|
Celebrating the pipe organ, the King of Instruments |
March 10, 2006
Dear Michael,
Just recently, during our chapter’s bi-weekly organ crawl (this one featured 4m/p unit organs based on a 4′ chorus with no more than 3r & 97n), I overheard someone refer to me as an “organ nut.” (I couldn’t hear everything he said because I was under the windchest measuring and photgraphing the triple-rise wedge schwimmer.) What is an “organ nut?” Should I be concerned? Are my friends making fun of me? I take organs pretty seriously, I know, but. . .
Thanks for your advice,
Dan Clayton
Ossining, New York
Dear Dan,
In technical terms, an ‘organ nut’ is nothing more than a small item, a bit larger than a slightly flattened pea, often made of leather.
This acts as a nut (as in the team nut-and-bolt) to secure some of the mechanism of a tracker-action pipe organ. When said nut is screwed onto the wire attached to the end of the tracker, it holds that linkage together.
Such ‘nuts’ usually are neither capable of using a camera nor appreciating the difference between single-fold and triple-rise wedge schwimmers.
Seriously (presuming that someone, somewhere, might like to know the real answer to your tongue-in-cheek question), my organ-builder friend Charles Hendrickson, who used to write a column in THE AMERICAN ORGANIST Magazine dealing with similar topics, has this to say:
Leather nuts in organs are an ancient and current device. Many builders tried plastic nuts some years back, but some cracked and were short lived. Mixed oipinions on plastic and leather lately, but both are in use. The traditional leather nuts are punched from real leather hide, and are round (from using the round punches) which vary in diameter from about 3/16″ diameter up to about 1/2″ diameter.
Thickness varies from about 1/8″ to 5/16″.
“You could envision round leather items punched out of shoe leather.

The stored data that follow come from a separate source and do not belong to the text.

an ML model of a learned potential predicts that a-As31Se8Si13Te48 has a mass density of 4.75 g/cc.
an ML model of a learned potential gives a-Ge2S87Si11 a mass density of 1.88 g/cc.
an ML model of a learned potential predicts that amorphous Ti71Si19Sr10 oxide has a mass density of 3.93 g/cc.
an ML model of a learned potential predicts that amorphous Si89Ti11 oxide has a mass density of 2.23 g/cc.
an ML model of a learned potential predicts that amorphous Si68Y21Ti11 oxynitride with 17% N has a mass density of 3.15 g/cc.
an ML model of a learned potential predicts that a-Mg0.57Ta0.34Si0.09O1.6 has a mass density of 5.20 g/cc.
an ML model of a learned potential gives a-Si0.33La0.31Al0.21Mg0.15O1.59 a mass density of 4.03 g/cc.
an ML model of a learned potential predicts that amorphous Ge12Ga9Te29Se50 has a mass density of 4.72 g/cc.
an ML model of a learned potential gives amorphous Sb94Mg6 oxide a mass density of 4.35 g/cc.
an ML model of a learned potential predicts that amorphous Sb68Al26Ti6 oxide has a mass density of 4.17 g/cc.
an ML model of a learned potential predicts that a-Ga13Ge13Sb8Se66 has a mass density of 4.48 g/cc.
an ML model of a learned potential gives amorphous As62La38 oxide a mass density of 4.75 g/cc.
an ML model of a learned potential gives a-La0.46Si0.41Al0.13OxNy (N/(N+O) = 0.14) a mass density of 4.62 g/cc.
an ML model of a learned potential predicts that amorphous Y62Si31La7 oxide has a mass density of 4.55 g/cc.
an ML model of a learned potential predicts that a-Si0.58Y0.32Ta0.1O1.89 has a mass density of 3.78 g/cc.
an ML model of a learned potential gives a-Sb11Si21Te68 a mass density of 4.86 g/cc.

They look somewhat like small shirt buttons, but thicker, and dark brown. They have a small hole drilled in the middle for the action to go through. They are very useful because they can be adjusted by turning them on the threaded action wires, but are tight on the wire from then on, thus they retain their position until rotated at some future time. Also quiet and long lasting.”
On the other hand, anyone who would put himself through the contortions you describe in search of a photographic representation of a pipe organ’s innards deserves to be called whatever interesting term his protagonist can muster. In retaliation, you could put your friends in the furthermost of the quadruple swell enclosure, slam the pedal to its softest pppppp setting, turn the lights out, and activate the Vox Dei.
Give my regards to the team down at Sing-Sing.